→ Work instruction
Your job is to copy every line in the material containing the word "structures".

→ Data excerpts
§
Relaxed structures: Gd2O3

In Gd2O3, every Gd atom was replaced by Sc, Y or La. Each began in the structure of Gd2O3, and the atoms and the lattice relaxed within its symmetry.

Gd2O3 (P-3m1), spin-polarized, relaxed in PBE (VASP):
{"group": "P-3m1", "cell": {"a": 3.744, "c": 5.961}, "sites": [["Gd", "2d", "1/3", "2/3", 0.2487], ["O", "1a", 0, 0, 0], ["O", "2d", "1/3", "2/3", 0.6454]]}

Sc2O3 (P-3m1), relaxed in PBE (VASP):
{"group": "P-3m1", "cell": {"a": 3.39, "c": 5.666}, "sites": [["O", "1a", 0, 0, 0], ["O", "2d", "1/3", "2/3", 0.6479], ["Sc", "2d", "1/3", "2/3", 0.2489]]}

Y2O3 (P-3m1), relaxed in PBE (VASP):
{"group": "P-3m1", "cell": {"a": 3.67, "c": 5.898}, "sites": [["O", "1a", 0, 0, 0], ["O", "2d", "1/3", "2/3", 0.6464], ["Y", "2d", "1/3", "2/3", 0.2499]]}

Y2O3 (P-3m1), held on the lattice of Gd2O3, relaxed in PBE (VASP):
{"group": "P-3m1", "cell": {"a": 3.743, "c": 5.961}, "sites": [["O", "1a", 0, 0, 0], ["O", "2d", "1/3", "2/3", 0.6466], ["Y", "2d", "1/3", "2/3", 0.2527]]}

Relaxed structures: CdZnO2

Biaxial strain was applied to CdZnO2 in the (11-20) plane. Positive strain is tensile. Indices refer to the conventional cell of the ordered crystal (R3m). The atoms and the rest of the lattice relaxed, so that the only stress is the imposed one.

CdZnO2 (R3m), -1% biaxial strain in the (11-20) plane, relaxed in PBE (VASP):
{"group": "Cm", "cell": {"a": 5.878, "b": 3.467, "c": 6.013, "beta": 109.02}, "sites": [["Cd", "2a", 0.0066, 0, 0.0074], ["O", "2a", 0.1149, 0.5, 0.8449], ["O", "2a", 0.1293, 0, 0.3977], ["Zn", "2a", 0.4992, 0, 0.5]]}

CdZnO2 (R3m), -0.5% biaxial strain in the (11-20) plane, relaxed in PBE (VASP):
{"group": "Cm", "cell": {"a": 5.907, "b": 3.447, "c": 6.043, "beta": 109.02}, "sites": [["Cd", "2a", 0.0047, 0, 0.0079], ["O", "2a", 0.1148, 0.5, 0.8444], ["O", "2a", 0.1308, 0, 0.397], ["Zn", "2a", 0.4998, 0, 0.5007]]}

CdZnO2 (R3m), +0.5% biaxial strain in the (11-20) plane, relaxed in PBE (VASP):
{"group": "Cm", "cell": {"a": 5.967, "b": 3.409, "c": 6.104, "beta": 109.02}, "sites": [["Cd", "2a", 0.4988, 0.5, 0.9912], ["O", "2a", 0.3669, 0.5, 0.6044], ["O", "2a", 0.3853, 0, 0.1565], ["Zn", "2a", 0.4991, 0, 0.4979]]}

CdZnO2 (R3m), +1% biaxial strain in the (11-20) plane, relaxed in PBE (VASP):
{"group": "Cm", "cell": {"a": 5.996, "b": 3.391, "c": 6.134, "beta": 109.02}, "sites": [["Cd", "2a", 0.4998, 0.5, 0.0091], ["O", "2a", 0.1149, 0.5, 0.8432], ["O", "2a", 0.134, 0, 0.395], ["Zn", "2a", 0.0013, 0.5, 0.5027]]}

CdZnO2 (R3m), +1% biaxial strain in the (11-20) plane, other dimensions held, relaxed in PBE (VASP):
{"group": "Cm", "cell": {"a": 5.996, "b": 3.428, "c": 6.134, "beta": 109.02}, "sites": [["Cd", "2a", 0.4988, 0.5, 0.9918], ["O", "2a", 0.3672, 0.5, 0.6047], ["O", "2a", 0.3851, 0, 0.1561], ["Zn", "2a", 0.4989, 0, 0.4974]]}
§
→ Solution to the exercise
Relaxed structures: Gd2O3
Relaxed structures: CdZnO2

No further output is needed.